Answer these questions from the post about odd ntpd behavior in a multicast setting.
(a) On what date was the post sent?
(b) Which file does the writer say is also included?
(c) How many multicast NTP servers are there, and how many clients do they feed?

SOURCE EXTRACT:
- Opening Delimiter -

[ntp:questions] Odd behaviour in a multicast setting (bug in ntpd???)

Marco Marongiu brontolinux at gmail.com
Fri Aug 26 14:10:21 UTC 2011


Hello everybody

We have a problem in one of our datacenters. The short version is: we
are using only multicast clients and multicast servers, but all clients
behave like unicast clients to one of them. This odd behaviour didn't
change one month ago by restarting ntpd, but now does.

Either this is some weird misconfiguration on my side, or it is a bug in
ntpd (but I don't seem to realize how such a bug gets triggered). If you
think you can help, please consider reading the details below (long).
The configuration file for clients is also included.

Thanks in advance to all those who will help

Ciao
-- bronto

-----------------------------------------------------------------------

We have four multicast NTP servers, feeding more than 600 clients; each
server uses a different symmetric key, and all the four of them are
trusted on clients.

- Closing Delimiter -

EXERCISE DATA:
- Opening Delimiter -

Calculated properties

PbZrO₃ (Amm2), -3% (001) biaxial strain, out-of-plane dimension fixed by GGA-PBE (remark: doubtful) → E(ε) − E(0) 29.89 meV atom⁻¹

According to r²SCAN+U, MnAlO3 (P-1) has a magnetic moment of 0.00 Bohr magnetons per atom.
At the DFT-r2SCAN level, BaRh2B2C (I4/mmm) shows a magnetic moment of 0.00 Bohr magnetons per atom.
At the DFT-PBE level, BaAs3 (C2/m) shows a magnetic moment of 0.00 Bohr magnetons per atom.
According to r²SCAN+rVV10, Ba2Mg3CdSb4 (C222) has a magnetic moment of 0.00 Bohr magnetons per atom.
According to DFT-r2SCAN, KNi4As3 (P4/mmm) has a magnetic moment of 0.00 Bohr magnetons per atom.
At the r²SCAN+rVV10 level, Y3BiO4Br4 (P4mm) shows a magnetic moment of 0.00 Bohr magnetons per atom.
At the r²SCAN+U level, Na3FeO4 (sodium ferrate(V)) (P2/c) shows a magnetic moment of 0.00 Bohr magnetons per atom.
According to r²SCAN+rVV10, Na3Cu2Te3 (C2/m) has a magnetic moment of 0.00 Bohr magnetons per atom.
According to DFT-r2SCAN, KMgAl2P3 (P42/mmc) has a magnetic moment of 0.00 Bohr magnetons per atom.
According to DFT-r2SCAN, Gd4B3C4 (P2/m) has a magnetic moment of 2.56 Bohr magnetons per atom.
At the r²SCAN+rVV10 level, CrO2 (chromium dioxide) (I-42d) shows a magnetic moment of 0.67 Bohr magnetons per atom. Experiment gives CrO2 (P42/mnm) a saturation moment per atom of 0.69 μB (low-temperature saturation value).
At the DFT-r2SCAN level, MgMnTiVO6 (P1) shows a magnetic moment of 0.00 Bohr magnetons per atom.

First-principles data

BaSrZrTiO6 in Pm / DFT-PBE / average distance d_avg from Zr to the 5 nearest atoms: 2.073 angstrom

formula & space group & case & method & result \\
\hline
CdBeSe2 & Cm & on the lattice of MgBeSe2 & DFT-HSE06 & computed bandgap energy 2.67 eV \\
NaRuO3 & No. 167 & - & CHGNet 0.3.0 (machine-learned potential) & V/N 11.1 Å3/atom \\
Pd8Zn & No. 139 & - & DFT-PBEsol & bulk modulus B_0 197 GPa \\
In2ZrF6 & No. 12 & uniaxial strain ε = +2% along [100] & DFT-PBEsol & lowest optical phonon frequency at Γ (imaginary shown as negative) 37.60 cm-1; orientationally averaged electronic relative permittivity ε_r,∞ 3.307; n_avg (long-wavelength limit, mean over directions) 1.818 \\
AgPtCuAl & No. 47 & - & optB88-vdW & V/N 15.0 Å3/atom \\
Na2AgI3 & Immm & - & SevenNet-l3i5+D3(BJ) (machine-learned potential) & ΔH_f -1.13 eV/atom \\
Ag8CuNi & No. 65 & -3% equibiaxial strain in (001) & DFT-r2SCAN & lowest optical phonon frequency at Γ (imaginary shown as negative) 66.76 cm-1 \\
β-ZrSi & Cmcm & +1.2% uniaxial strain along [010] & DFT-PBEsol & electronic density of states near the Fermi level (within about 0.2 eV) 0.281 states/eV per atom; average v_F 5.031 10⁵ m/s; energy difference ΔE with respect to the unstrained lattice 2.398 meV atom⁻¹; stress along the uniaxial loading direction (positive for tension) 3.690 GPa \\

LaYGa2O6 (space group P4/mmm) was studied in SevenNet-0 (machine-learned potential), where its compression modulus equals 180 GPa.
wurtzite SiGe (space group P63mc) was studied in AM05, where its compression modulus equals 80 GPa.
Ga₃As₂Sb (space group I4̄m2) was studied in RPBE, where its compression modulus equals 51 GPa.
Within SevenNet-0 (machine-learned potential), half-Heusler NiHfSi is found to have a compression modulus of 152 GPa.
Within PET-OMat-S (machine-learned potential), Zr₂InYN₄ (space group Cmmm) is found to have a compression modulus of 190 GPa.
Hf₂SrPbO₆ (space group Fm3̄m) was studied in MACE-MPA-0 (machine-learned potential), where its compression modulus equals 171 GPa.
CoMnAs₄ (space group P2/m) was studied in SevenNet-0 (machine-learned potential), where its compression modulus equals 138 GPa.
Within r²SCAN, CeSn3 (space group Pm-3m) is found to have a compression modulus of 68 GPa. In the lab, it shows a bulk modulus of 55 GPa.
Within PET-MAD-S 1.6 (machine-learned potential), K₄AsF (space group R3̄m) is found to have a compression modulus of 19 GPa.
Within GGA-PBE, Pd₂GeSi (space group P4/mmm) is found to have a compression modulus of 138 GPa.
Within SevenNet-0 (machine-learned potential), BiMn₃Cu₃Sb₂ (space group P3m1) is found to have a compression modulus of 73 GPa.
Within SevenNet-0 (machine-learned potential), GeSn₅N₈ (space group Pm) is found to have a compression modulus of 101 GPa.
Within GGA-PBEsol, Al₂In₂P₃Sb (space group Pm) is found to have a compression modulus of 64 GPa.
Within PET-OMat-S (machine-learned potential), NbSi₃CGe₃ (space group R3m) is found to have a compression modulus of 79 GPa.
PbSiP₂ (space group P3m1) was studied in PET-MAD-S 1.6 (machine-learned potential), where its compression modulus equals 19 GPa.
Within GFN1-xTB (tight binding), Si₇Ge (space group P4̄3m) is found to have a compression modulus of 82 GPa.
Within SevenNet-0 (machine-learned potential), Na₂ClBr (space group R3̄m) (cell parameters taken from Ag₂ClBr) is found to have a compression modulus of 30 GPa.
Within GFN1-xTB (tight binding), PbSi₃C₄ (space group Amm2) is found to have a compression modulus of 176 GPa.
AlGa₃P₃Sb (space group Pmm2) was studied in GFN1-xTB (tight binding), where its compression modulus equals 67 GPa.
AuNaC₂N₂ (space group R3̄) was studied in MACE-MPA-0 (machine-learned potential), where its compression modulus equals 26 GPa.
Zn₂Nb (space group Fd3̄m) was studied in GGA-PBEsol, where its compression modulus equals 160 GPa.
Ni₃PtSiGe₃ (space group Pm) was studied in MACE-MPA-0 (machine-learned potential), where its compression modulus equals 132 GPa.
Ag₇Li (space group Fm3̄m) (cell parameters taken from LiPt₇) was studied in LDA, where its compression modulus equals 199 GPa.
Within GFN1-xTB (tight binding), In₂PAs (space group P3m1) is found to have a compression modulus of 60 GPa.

- Closing Delimiter -

PROBLEM SOLUTION:
(a) Friday, August 26, 2011
(b) The configuration file for clients
(c) Four servers, feeding more than 600 clients